ASSIGNMENT:
A verbatim transcript of the lines below, starting at the first and ending with the one that holds "Within HSEsol+SOC, the", is what should be produced.

DATA TO PROCESS:
Within vdW-DF-cx, Ru_Ga in α-AgGaO2 (1 in 7) is found to have a theoretical energy gap between occupied and unoccupied states of 0.000 eV.
SrLaPt2As2 in P-3m1 was studied in GGA-PBEsol, where its lowest ω_opt(Γ) (< 0 if imaginary) equals 39.37 cm⁻¹.
Within HSEsol+SOC, the (010) surface of CdGeN2 in Pna21 (3.4 Å film) is found to have a VBM depth below vacuum of 6.2 eV.
ZnWO4 in I41/a, tetragonal was studied in GGA-PBEsol, where its average volume per atom equals 11 Å^3/atom. Experiment gives ZnWO4 (P2/c) a volume of 11.07 Å³/atom (293 K, diffraction).
Within PBEsol+D3(BJ), neutral Al_As (site 1 of 3) in Ga2Al5P4As3 in R3m, rhombohedral (42-atom cell, from the pure elements) (remark: doubtful: it includes the strain energy of another functional's geometry) is found to have a ΔE_f of 3.4 eV.
Within PBEsol+DMFT, the (11-20) face of CoNi3 in R-3m, rhombohedral (3.7 Å film) is found to have a maximum long-time d-shell magnetic moment in the paramagnetic phase of 1.601 μB, a maximum instantaneous local moment of a d shell of 1.884 μB and a ratio of the quasiparticle effective mass to the band mass of 3.886.
The (100) face of Mo2CoNi in I4/mmm, tetragonal (5.5 Å film) was studied in LDA, where its net magnetic moment μ equals 0.1 μB per atom.
Within r²SCAN, the (010) face of Sc6GeSe2S3 in C2/m, monoclinic (5.6 Å film) is found to have an electronic density of states near the Fermi level (within about 0.2 eV) of 0.400 states/eV per atom.
The (001) face of orthorhombic Pt3Si (11.0 Å film) was studied in HSE06, where its work function Φ equals 5.0 eV.
Within GGA-PBEsol, VW2Si6 in I4/mmm, tetragonal is found to have a lowest ω_opt(Γ) (< 0 if imaginary) of 118.8 cm⁻¹.
Within HSE12, the (110) face of BaCd2 in Imma, orthorhombic (4.4 Å film) (remark: doubtful) is found to have a theoretical minimum direct band gap of 0.458 eV.
Na_Nb in NbAu2 in P6/mmm, hexagonal (1 in 9) was studied in r²SCAN (remark: doubtful), where its ΔE_sub equals 0.5 eV.
Cd_Sc in orthorhombic perovskite ScAlO3 (1 in 8) was studied in HSE06, where its theoretical largest E_g near the Fermi energy equals 5.885 eV, its theoretical energy gap between occupied and unoccupied states equals 0.276 eV, its total spin magnetic moment of the cell equals 1 μB and its largest atomic spin magnetic moment equals 0.315 μB.
Within GGA-PBEsol, Fe substituting for Mn (site 2 of 4) in Mn4PAs3 in Pm (1 in 16) is found to have an electronic density of states near the Fermi level (within about 0.4 eV) of 0.649 states/eV per atom, a spin polarisation in the vicinity of the Fermi level of -43.59 %, a total spin magnetic moment of the cell of 23.39 μB and a largest atomic spin magnetic moment of 1.661 μB.
Within r²SCAN, Zr_Hf (site 1 of 2) in Hf4MoC5 in R-3m, rhombohedral (1 in 16) (remark: doubtful: the cells may differ in a second way, such as a distortion that only some of them made, so their differences needn't come from the stated change) is found to have an electronic density of states near the Fermi level (within about 0.4 eV) of 0.205 states/eV per atom.
Within GW (G₀W₀@r2SCAN), Ge_N (site 2 of 2) in anti-bixbyite Mg3N2 (1 in 16) (remark: doubtful) is found to have a theoretical largest E_g near the Fermi energy of 1.078 eV. When undoped Mg3N2 (Ia-3) is measured, the band gap is 2.8 eV.
Within LAK, Cs3NbPo4 in I-43m, cubic is found to have a theoretical energy band gap of 1.2 eV.
Within r²SCAN, neutral V_P (next to 4 Ga) in ordered Ga3.5Al0.5N3P in P3m1, trigonal (48-atom cell, from the pure elements) is found to have a ΔE_f of -0.3 eV.
MgPt5Pd2 in I4/mmm, tetragonal was studied in BEEF-vdW, where its electronic density of states near the Fermi level (within about 0.2 eV) equals 1.028 states/eV per atom.
Within HSE06, the (10-10) face of IrGa2 in P-62m, hexagonal (18.4 Å film) is found to have a theoretical energy band gap of 0.0 eV.
Within GGA-PBEsol, the (110) surface of LaZrPd2 in P4/mmm (4.7 Å film) is found to have a work function Φ of 2.9 eV.
The (110) surface of InAlAsSb in Pmn21 (3.7 Å film) was studied in SCAN+rVV10, where its VBM depth below vacuum equals 5.4 eV.
Within rVV10, a two-dimensional structure of Lu2PbCl2 in R-3m, rhombohedral (1 layer) is found to have a theoretical energy band gap of 0.0 eV.
Within HSE06, Mg2ZnS2Se in Cmc21, orthorhombic is found to have a theoretical energy band gap of 3.9 eV.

DFT results

[r2SCAN+rVV10] otherwise H-terminated Si(110), gain peak (mostly the Sb-H stretch of SbH2 bonded to Si) in the infrared difference spectrum (after less before, reacting groups only, field normal to the surface, 20 cm-1 line width) of the step SbH3(g) → SbH2* + H* (at two bonded surface atoms (bare Si and bare Si)), cell covering 1.3 square nanometres (remark: not checked against measurements; this method's intensities are noisy on Si and Ge, and weak ones by twofold or more; the product may have lower forms): IR intensity gained per cell (single-line equivalent at equal height) = 26 km/mol
[HSE06] IGZO (P2/m), substitutional selenium impurity at the oxygen site, Ga and Zn ordered in rows, charge +3, spin 1/2, on the O site with 1 Ga and 3 In at a mean 2.15 Å, about C1 symmetry, nucleus: Ga with 4 O at 1.81 to 1.93 Å and 1 Se at 2.63 Å, 2.63 Å from the atom with the most spin (remark: this charge is never the stable one; the isotropic part lacks core polarization): A_iso(⁶⁹Ga) = -28.1 MHz, dipolar hyperfine coupling T(⁶⁹Ga) (A∥ = A_iso + 2T) = 2.68 MHz
[r2SCAN+rVV10] vacuum-separated HfO2 (011) slab containing 8 cation layers and constructed from the monoclinic structure (space group P21/c), 1 O replaced by NH on each surface per 37 Å² cell (remark: not checked against measurements): surface stress f along the 5.09 Å cell axis (f > 0 for tension) = -1.06 N/m, transverse surface stress (90° to the 5.09 Å cell axis, tensile > 0) = 2.51 N/m, magnitude of the shear component of the surface stress along the 5.09 Å axis = 0.84 N/m
[r2SCAN+rVV10] amorphous SiO2 with 4.1 OH per nm², reaction O-H* + Hf(NO3)4 → O-Hf(NO3)3* + HNO3 at a full inhibitor layer of acetic acid (bound by AcOH + OH* → C2H3O2* + H2O; 3.4 per nm²), less one molecule per cell,, 1.45 nm² cell (remark: one patch of a glass that a learned potential made; the slab has a lower form): partial charge of the reacting H atom at the transition state from Bader analysis = 0.64 e, partial charge of the reacting Hf atom at the transition state from Bader analysis = 2.73 e
[DD-PBE0 on r2SCAN geometries] interstitial Mo atom in amorphous SiOC with 9% C and no H, net charge +1, Fermi energy at midgap, cell average over ground-state sites (remark: not checked against measurements; the glass is a bond-switching model): E_sol vs. isolated Mo atom = -1.50 eV
[transition-state theory on rev-vdW-DF2//r2SCAN+rVV10] bare Mo(110) surface, reaction Si(nPr)(OMe)3 → SiC5H13O2* + CH2O* + H* (in which further bonds part too; Si(nPr)(OMe)3 = trimethoxy(propyl)silane), supercell area 1.12 nm², p_gas = 10 Pa (remark: this method missed its lab check on sticking probabilities; with estimated vibrations): log10 of the probability of reaction per gas-surface collision at 250 °C = 0.0
[r2SCAN+rVV10] coincidence interface of Ir(111) with Ti-terminated TiN(111), coincidence-site match of 16:13 surface cells, θ = 13.9°, TiN strain 0.8%, 0.8% (remark: the same calculation in r2SCAN missed its lab check; an idealized interface): thermodynamic work of adhesion = 6.51 J m-2
[r2SCAN] a-GaZnO (Ga:Zn = 5:1), Ga atom (bonded to 4 O; 3.85 Å from the defect) (the higher in coupling of 2 such) at interstitial H (charge +1; as a hydroxyl; nearest metals Ga at 2.5 Å, Ga at 2.5 Å, Zn at 2.6 Å, Zn at 2.9 Å and Ga at 3.1 Å) (remark: such values missed their lab check; a learned potential made the glass): ⁷¹Ga quadrupolar coupling constant C_Q = 18.0 MHz, quadrupolar asymmetry parameter η_Q = 0.76
[RPBE//rev-vdW-DF2] reaction Ru(PhEt)(chd)* → Ru(PhEt)* + chd* on Ru(10-15), PhEt: ethylbenzene, chd: 1,3-cyclohexadiene (remark: this method puts whole depositions too far uphill; a bond is so stretched that an adsorbate may be little more than its pieces): ΔE_rxn (species adsorbed separately) = -0.87 eV
[optB88-vdW//rev-vdW-DF2] reaction Ir(EtCp)(cod)* → Ir(cyclo[CCH2CH2CHCHCH2CH2CH])(EtCp)* + H* on Ir(111) precovered with 3.7 NH per nm², 1.61 nm² cell, cod: 1,5-cyclooctadiene (remark: the same calculation in rev-vdW-DF2 missed its lab check on clean surfaces' barriers; the search may have missed a lower arrangement of the layer; any barrier to entering the layer is left out): energy of the activated complex relative to the reactant in the gas phase = -0.59 eV
[r2SCAN+rVV10] bare Cu(111), reaction Mo(cht)(CO)3 → Mo(cht)(CO)2* + CO* (Mo(cht)(CO)3 = tricarbonyl(cycloheptatriene)molybdenum), 0.88 nm² cell: partial charge of the reacting Mo atom at the transition state from Bader analysis = 1.23 e, partial charge of the reacting C atom at the transition state from Bader analysis = 0.82 e
[HSE06] zinc-blende ZnS (F-43m), sulfur vacancy, ground-state configuration in each charge state (remark: not checked against measurements): minimum principal component of the elastic dipole tensor for q = 0 (positive = expansive) = -10.7 eV, middle principal value of the elastic dipole tensor P_ij at q = 0 (positive = expands the crystal) = -10.7 eV, largest eigenvalue of the defect force-dipole tensor at charge 0 (positive when the defect expands the lattice) = -4.4 eV
[PBE0-D3(BJ)//ωB97X-D3(BJ)] the gas-phase ion-pair formation e⁻ + GeEtCl → GeEt⁺ + Cl⁻ + e⁻ (remark: not checked against measurements): thermochemical threshold E_th(0 K) = 7.46 eV
[r2SCAN+rVV10] pristine W(110), surface W atom (bonded to 10 W, and to C of the adsorbate; 0.1 Å above the adsorbate-free surface's top heavy atom; one of 3 alike) beside reacted AlMe2(OiPr) (split into C4H10AlO (on W) and CH3 (on W)), adsorbed at an areal density of 0.88/nm² (remark: other products may be lower): minimum W–W bond length = 2.71 Å, max. W-W bond distance = 3.15 Å, W–C(ads) bond length = 2.45 Å
[rev-vdW-DF2] elementary step Si3H8* → SiH3SiH2* + SiH3* on Si-terminated IrSi(011) (b < a < c setting) (remark: this method missed its lab check; it probably has a faster way to split; only an estimate, as no saddle converged): intrinsic activation energy of the surface step, from the adsorbed reactant = 0.00 eV, energy of the activated complex relative to the reactant in the gas phase = -0.60 eV
[HSE06 on r2SCAN+rVV10 geometries] B3 (zinc blende) Al0.75Sc0.25N containing 12.5 at.% substitutional Mg (cation-site basis) and 4.17% compensating V_N (N-site basis), unstressed, disorder represented by a single Al30Sc12Mg6N46 quasirandom cell (remark: this method missed its lab check): calculated band gap (counting any defect levels) = 2.1 eV
[optB88-vdW//r2SCAN+rVV10] bare TiN(100), bis(ethylbenzene)molybdenum adsorbed on a full inhibitor layer of 3-hexyne (bound by hexyne → C6H9* + ½ H2; 2.8 per nm²), 1.78 nm² cell (remark: not checked against measurements; a structure isn't fully relaxed; its electronic state is in doubt): ΔE_ads for the molecularly adsorbed state (negative = stable) = -1.03 eV
[PBEsol on r2SCAN geometries] niobium carbide (Fm-3m), neutral niobium vacancy (remark: not checked against measurements; the ideal crystal is unstable in this method): E_f (bulk Nb reference) = 4.94 eV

EXPECTED ANSWER:
Within vdW-DF-cx, Ru_Ga in α-AgGaO2 (1 in 7) is found to have a theoretical energy gap between occupied and unoccupied states of 0.000 eV.
SrLaPt2As2 in P-3m1 was studied in GGA-PBEsol, where its lowest ω_opt(Γ) (< 0 if imaginary) equals 39.37 cm⁻¹.
Within HSEsol+SOC, the (010) surface of CdGeN2 in Pna21 (3.4 Å film) is found to have a VBM depth below vacuum of 6.2 eV.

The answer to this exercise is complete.